Here is an example dashboard answering these questions in Ardoq:

In order to create this dashboard we need to build surveys and reports first:

Building an Advanced Search Report

To answer our business questions we created two workspaces, applications, and capabilities. We want to create two searches capturing all components in these workspaces. In the screenshot below, the example search will query all components in the "Business Capability Map" and "Applications" workspaces.

To answer the business questions related to high criticality applications, we created a separate search. Notice that there is an additional rule in this search on "Criticality" equal to "high".

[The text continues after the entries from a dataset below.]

Crystal  Symmetry  Theory  Volume [Å³ per atom]
SmKTe2  R-3m, #166  r2SCAN meta-GGA  37.9
ScK2SbS4  P2/m, #10  DFT (PBEsol)  23.8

* SnRb (No. 142), temperature: 600, doping: 19: r²SCAN electron Fermi-surface complexity factor (carrier density 10¹⁹ cm⁻³, T = 600 K) 2.8, peak σS² along the most favorable axis relative to σS² along the least favorable axis at equal n-type doping (600 K) 3.2, p-type complexity factor Nv*K* at 600 K and p = 10¹⁹ cm⁻³ 0.4, p-type power factor anisotropy at 600 K (best-axis peak over worst-axis value at the same doping) 1.2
First-principles data

We ran MACE-MPA-0 (machine-learned potential) on a neutral N vacancy (V$_{N}$) (next to 1 Na, 2 Sc and 4 Zn) in monoclinic Zn$_{4}$ScNaN$_{4}$ (#10) (30-atom cell, μ$_{i}$ = μ$_{i}$(pure element)) and found that its formation energy is 1.51 eV.

When neutral antisite Al on the Hf sublattice (Al$_{Hf}$) (next to 1 C and 1 N) in monoclinic Al$_{2}$Hf$_{6}$CN (#12) (30-atom cell, μ$_{i}$ = μ$_{i}$(pure element)) is calculated with DFT (r2SCAN), the formation energy is 1.73 eV.

We ran MACE-MPA-0 (machine-learned potential) on a neutral Ga-on-Al antisite in In2GaAlO6 (R3) (40-atom cell, from the pure elements) and found that its formation energy is 2.85 eV.

When neutral O at an interstitial site (O$_{i}$) in cubic RuGe (#221) (supercell size: 32 atoms, chemical potential limit: Ru-rich) is calculated with DFT (LDA) (remark: doubtful: it includes the strain energy of another functional's geometry), the formation energy is 0.65 eV.

We ran AM05 on a neutral O vacancy (Vac$_{O}$) in vanadium dioxide(R) (supercell size: 24 atoms, chemical potential limit: O-rich) (remark: doubtful: it includes the strain energy of another functional's geometry) and found that its formation energy is 3.92 eV.

When a neutral Sb vacancy (V$_{Sb}$) (next to 1 Se and 5 Te) in a sheet of Bi$_{2}$Sb$_{2}$Se$_{3}$Te$_{3}$ (20-atom cell, μ$_{i}$ = μ$_{i}$(pure element)) is calculated with revTPSS (remark: doubtful: it includes the strain energy of another functional's geometry), the formation energy is 1.68 eV.

We ran DFT (LDA) on neutral H at an interstitial site (H$_{i}$) in rock-salt lanthanum antimonide (supercell size: 32 atoms, chemical potential limit: Sb-rich) (remark: doubtful: it includes the strain energy of another functional's geometry) and found that its formation energy is 0.44 eV.

When neutral antisite Th on the Na sublattice (Th$_{Na}$) in hexagonal ThNa$_{2}$F$_{6}$ (#189) (27-atom cell, μ$_{i}$ = μ$_{i}$(pure element)) is calculated with DFT (r2SCAN), the formation energy is 3.47 eV.

When a neutral Li vacancy (V$_{Li}$) in cubic GaBaLi$_{3}$Te$_{4}$ (#215) (36-atom cell, μ$_{i}$ = μ$_{i}$(pure element)) is calculated with SevenNet-0 (machine-learned potential), the formation energy is 0.21 eV.

When neutral antisite Se on the S sublattice (Se$_{S}$) in trigonal GaIn$_{3}$Se$_{3}$S (#156) (32-atom cell, μ$_{i}$ = μ$_{i}$(pure element)) is calculated with PBE+D3(BJ), the formation energy is 0.25 eV.

We ran PET-OMat-S (machine-learned potential) on a neutral Fe vacancy (V$_{Fe}$) in orthorhombic NiFe$_{2}$ (#71) (supercell size: 27 atoms, chemical potential limit: Fe-rich) and found that its formation energy is 1.60 eV.

We ran DFT-PBE on a neutral O vacancy (V$_{O}$) (site 7 of 7) in monoclinic Ti$_{2}$La$_{2}$SiO$_{9}$ (#12) (28-atom cell, μ$_{i}$ = μ$_{i}$(pure element)) (remark: doubtful: it includes the strain energy of another functional's geometry) and found that its formation energy is 5.61 eV.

Calculated properties

At the PBEsol level, neutral V_Al (site 1 of 4) in orthorhombic TiTaAl₄ (space group Imma) (24-atom cell, from the pure elements) shows a defect formation enthalpy ΔHf of 2.20 eV.

At the PET-MAD-S 1.6 (machine-learned potential) level, neutral V_Sn (6-fold site) in hexagonal Pt₂Sn₃ (space group P6₃/mmc) (30-atom cell, Pt-rich) shows a defect formation enthalpy ΔHf of 0.88 eV.

At the PBEsol level, neutral Cuᵢ in orthorhombic ordered Sn₀.₅Si₀.₅O₂ (space group C222₁) (24-atom cell, from the pure elements) shows a defect formation enthalpy ΔHf of 1.78 eV.

According to r²SCAN, neutral V_Ge (site 2 of 2) in monoclinic ordered Ge₀.₇₅Si₀.₂₅O₂ (space group P2/m) (48-atom cell, from the pure elements) has a defect formation enthalpy ΔHf of 12.42 eV.

At the r2SCAN+D3(BJ) level, neutral V_Ca in 3R-CaSi₂ (48-atom cell, Si-rich) (remark: doubtful: it includes the strain energy of another functional's geometry) shows a defect formation enthalpy ΔHf of 1.42 eV.

At the MACE-MPA-0 (machine-learned potential) level, neutral V_N (site 6 of 6) in monoclinic ordered YSc₁.₅In₀.₅N₃ (space group Pm) (36-atom cell, from the pure elements) shows a defect formation enthalpy ΔHf of 2.42 eV.

According to PBEsol, neutral Te_Se (site 5 of 5) in trigonal Cd₆Se₅Te (space group P3m1) (36-atom cell, from the pure elements) has a defect formation enthalpy ΔHf of 0.42 eV.

At the PET-OMAD-S (machine-learned potential) level, neutral V_N (next to 5 Ti and 1 Zr) in tetragonal ZrTi₂N₃ (space group I4/mmm) (30-atom cell, from the pure elements) shows a defect formation enthalpy ΔHf of 2.86 eV.

According to MACE-MPA-0 (machine-learned potential), neutral Pdᵢ in hexagonal PdTe (32-atom cell, Pd-rich) has a defect formation enthalpy ΔHf of 0.23 eV.

According to SevenNet-l3i5 (machine-learned potential), neutral V_O in tetragonal BaHfO₂S (space group P4mm) (30-atom cell, from the pure elements) has a defect formation enthalpy ΔHf of 6.59 eV.

At the PBE level, a neutral Ge interstitial in Si3CGe2 (space group Cm) (36-atom cell, from the pure elements) shows a defect formation enthalpy ΔHf of 2.40 eV.

At the r²SCAN level, neutral V_Ge (next to 1 Mo, 5 Si and 4 W) in tetragonal ordered W₀.₅Mo₀.₅GeSi (space group P4mm) (24-atom cell, from the pure elements) shows a defect formation enthalpy ΔHf of 2.19 eV.

According to PBEsol, neutral V_Pt in trigonal Na₂PtC₂ (space group P3̄m1) (30-atom cell, from the pure elements) (remark: doubtful: it includes the strain energy of another functional's geometry) has a defect formation enthalpy ΔHf of 1.72 eV.

At the PET-OMat-S (machine-learned potential) level, neutral V_Ga (site 3 of 4) in a sheet of In₂Ga₄SeS₅ (36-atom cell, from the pure elements) shows a defect formation enthalpy ΔHf of 2.22 eV.

At the MACE-MPA-0 (machine-learned potential) level, a neutral Li vacancy in Li2S (space group I4/mmm) (under -1% of biaxial strain in the (001) plane, 48-atom cell, S-rich) shows a defect formation enthalpy ΔHf of 0.12 eV.

According to PBE+D3(BJ), neutral V_Y in trigonal YGaSe₃ (space group P3m1) (35-atom cell, from the pure elements) has a defect formation enthalpy ΔHf of 7.65 eV.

Building a Graph Search Report

To answer the question related to applications realizing high criticality capabilities, we must use Graph Search. The graph search below is built up like this: First I want to find all capabilities. Then I limit the search to capabilities with high criticality. Lastly, I want the search to return the applications which have a relation to these capabilities.

Building the Dashboard Charts

Once your reports are saved, you can now visualize this data in a dashboard chart. To create a dashboard navigate to the Analytics menu > Dashboard Overview > Create new.

Next, click on the "Add new chart" button and start configure your chart. First, select the report or survey you want to use as a data source. Then select the field exposed in that report or survey that you want to visualize in your chart. Finally, select a chart type and give a name to your chart. Learn step-by-step how to create a dashboard in this KB article.

In the example below, we have created a Pie chart showing application owners.

In the screenshot below, we have listed a total of all capabilities. Notice that we have not selected a field in this chart.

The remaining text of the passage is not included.